#### TASK TO COMPLETE:
Read the Humanist Discussion Group text and answer these questions:
1. In what decade did Richard do his undergraduate studies in English?
2. In what year did Spivak's translation of Derrida's de la Grammatologie appear?
3. What is the subject line of Willard McCarty's message?

#### STUDY TEXT:
Since my undergraduate studies in English in the 1980s I've associated the shift
from centre to periphery with the study and spread of deconstruction,
specifically Spivak's 1976 translation of Derrida's de la Grammatologie (1967).
In no way do I assert that as any kind of authoritative history, but it was in
the water, as it were, when I was a student and too naive to ask if things had
ever been different.


Cheers,

Richard

________________________________

                  Humanist Discussion Group, Vol. 32, No. 319.
            Department of Digital Humanities, King's College London
                   Hosted by King's Digital Lab
                       www.dhhumanist.org
                Submit to: humanist@dhhumanist.org




        Date: 2019-01-10 08:51:30+00:00
        From: Willard McCarty 
        Subject: centre to periphery?

This is undoubtedly a naive but difficult question. I'd be very grateful
for pointers.

When did the attention of scholars turn from centre to periphery? from
the socially privileged to the demotic? It's everywhere now, but I
expect that a turning point occurred sometime in the latter half of the
20th Century and would like to know what set it off. And I expect that
like any historical change, this turning point is somewhat arbitrary,
that prescient precedents can be identified. But, to put it crudely,
measured by numbers of articles and books, when did the graph start its
steep ascent? What marked that ascent?

#### DATA TO EXAMINE:
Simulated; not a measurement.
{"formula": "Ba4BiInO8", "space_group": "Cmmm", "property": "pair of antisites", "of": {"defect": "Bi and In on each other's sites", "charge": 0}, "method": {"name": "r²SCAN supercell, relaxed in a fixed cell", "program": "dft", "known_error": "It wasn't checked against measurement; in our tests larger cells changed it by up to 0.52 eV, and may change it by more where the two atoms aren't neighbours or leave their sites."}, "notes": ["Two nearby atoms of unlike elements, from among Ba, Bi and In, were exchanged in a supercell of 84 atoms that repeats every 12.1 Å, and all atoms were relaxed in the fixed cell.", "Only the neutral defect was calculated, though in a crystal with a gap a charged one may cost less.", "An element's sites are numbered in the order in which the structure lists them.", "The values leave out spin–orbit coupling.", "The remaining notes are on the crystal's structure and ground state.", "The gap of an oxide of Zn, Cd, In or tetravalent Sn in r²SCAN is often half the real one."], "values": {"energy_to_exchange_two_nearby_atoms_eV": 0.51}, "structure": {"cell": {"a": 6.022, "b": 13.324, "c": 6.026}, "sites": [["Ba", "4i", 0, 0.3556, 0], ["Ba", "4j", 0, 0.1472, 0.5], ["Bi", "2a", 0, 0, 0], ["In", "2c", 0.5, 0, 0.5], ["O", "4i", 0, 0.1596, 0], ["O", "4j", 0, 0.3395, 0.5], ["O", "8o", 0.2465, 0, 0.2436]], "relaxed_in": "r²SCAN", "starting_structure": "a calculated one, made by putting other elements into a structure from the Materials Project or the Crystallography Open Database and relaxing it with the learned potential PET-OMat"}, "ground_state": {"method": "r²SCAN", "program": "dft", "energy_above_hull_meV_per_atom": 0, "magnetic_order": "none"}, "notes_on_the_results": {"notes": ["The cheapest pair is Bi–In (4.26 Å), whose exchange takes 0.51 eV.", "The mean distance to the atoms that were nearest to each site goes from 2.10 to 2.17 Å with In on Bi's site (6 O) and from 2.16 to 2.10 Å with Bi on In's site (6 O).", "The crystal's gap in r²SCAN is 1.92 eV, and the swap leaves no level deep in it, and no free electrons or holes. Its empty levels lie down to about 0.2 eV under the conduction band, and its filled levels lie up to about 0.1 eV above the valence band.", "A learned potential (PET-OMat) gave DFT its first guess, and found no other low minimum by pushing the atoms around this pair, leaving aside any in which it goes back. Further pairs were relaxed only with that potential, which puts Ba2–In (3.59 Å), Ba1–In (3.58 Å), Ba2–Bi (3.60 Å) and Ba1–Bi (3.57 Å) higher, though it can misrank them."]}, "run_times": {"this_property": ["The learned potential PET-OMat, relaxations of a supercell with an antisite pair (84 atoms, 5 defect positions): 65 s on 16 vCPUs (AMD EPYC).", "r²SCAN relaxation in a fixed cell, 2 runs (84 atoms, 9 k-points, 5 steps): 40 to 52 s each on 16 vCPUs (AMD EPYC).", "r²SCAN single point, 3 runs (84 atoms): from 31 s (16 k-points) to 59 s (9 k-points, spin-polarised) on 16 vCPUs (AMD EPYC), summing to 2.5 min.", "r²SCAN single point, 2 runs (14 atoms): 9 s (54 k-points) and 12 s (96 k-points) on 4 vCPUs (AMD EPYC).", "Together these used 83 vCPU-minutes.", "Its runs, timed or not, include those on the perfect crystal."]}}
---
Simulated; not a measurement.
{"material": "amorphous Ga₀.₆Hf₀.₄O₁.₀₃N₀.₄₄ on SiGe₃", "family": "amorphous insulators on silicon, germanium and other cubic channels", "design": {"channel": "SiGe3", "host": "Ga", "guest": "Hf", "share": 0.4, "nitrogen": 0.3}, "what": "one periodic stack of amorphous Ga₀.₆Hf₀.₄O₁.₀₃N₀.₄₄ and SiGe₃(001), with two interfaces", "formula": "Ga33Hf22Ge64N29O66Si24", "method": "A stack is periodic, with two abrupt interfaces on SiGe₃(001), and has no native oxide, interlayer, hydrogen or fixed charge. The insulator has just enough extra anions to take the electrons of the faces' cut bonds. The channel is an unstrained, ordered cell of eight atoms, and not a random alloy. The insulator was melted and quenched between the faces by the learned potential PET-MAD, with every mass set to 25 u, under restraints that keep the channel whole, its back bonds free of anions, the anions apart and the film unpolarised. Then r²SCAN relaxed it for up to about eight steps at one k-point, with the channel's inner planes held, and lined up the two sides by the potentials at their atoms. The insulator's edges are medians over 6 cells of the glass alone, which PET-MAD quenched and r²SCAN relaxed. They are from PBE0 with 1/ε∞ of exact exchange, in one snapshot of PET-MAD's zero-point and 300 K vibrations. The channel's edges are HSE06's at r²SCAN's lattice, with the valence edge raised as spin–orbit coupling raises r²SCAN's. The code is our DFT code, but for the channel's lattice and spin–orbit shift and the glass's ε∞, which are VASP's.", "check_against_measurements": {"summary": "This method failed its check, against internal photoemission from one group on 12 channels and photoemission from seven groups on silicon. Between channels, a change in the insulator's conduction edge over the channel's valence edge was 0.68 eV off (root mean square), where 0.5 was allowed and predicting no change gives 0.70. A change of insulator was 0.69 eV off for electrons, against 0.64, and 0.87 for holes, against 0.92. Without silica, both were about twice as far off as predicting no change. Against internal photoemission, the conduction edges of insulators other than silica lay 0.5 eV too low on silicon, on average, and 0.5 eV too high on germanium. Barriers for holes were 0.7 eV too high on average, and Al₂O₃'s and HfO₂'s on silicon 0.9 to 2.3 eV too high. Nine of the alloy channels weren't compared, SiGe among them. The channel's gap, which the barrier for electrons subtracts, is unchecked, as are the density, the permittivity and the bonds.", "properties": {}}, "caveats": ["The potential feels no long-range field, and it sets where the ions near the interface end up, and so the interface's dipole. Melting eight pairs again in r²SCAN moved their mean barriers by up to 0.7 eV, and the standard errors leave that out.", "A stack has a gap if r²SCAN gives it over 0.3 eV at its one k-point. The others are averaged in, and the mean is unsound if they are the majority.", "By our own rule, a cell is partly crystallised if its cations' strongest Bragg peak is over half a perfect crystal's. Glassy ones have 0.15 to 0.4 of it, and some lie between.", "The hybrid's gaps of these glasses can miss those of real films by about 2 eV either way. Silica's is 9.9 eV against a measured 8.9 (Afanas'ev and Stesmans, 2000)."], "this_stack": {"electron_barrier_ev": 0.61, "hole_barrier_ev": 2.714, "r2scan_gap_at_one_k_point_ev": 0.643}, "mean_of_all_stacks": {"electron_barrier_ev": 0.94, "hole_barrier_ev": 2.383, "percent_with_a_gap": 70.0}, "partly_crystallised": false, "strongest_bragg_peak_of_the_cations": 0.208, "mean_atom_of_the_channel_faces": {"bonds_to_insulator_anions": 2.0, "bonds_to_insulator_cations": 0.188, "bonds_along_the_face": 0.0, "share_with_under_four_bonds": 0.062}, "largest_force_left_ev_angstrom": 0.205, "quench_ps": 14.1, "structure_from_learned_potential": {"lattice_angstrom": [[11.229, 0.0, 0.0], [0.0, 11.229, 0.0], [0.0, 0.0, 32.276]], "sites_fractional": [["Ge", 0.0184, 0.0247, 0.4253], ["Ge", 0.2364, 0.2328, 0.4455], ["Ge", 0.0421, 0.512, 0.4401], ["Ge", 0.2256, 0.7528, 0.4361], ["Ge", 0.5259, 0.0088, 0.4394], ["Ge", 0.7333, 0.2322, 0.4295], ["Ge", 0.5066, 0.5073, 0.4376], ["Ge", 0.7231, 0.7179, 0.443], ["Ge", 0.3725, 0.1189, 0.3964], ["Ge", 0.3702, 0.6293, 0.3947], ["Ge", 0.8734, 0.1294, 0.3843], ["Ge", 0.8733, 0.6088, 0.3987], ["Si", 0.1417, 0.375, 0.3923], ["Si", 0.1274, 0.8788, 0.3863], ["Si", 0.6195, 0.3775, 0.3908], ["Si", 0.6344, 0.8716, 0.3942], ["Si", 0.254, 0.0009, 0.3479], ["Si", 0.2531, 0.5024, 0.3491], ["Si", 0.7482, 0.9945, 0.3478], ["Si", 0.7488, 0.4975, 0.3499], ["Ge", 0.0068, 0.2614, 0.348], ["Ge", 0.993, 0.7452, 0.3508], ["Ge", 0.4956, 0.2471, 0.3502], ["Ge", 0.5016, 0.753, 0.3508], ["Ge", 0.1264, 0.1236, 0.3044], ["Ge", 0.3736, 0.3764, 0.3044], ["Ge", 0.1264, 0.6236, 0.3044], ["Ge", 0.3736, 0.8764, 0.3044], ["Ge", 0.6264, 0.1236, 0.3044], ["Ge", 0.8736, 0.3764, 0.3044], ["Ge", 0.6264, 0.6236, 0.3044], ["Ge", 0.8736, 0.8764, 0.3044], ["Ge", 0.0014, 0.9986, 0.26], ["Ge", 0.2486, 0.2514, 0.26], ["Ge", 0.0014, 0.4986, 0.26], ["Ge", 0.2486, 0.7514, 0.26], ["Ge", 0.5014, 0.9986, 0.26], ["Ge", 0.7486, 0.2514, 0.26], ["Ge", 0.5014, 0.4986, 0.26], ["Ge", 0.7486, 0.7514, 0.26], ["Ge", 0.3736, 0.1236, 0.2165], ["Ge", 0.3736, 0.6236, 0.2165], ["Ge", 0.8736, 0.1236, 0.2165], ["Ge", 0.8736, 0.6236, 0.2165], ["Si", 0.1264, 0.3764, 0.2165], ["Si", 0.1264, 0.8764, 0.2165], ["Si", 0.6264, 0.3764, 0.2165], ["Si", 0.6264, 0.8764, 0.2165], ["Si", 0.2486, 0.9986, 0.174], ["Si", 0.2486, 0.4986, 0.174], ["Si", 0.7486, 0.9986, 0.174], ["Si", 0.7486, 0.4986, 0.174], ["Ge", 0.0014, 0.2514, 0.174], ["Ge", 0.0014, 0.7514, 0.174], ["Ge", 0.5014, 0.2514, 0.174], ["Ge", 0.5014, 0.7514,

#### RESULT OF THIS TASK:
1. The 1980s
2. 1976
3. centre to periphery?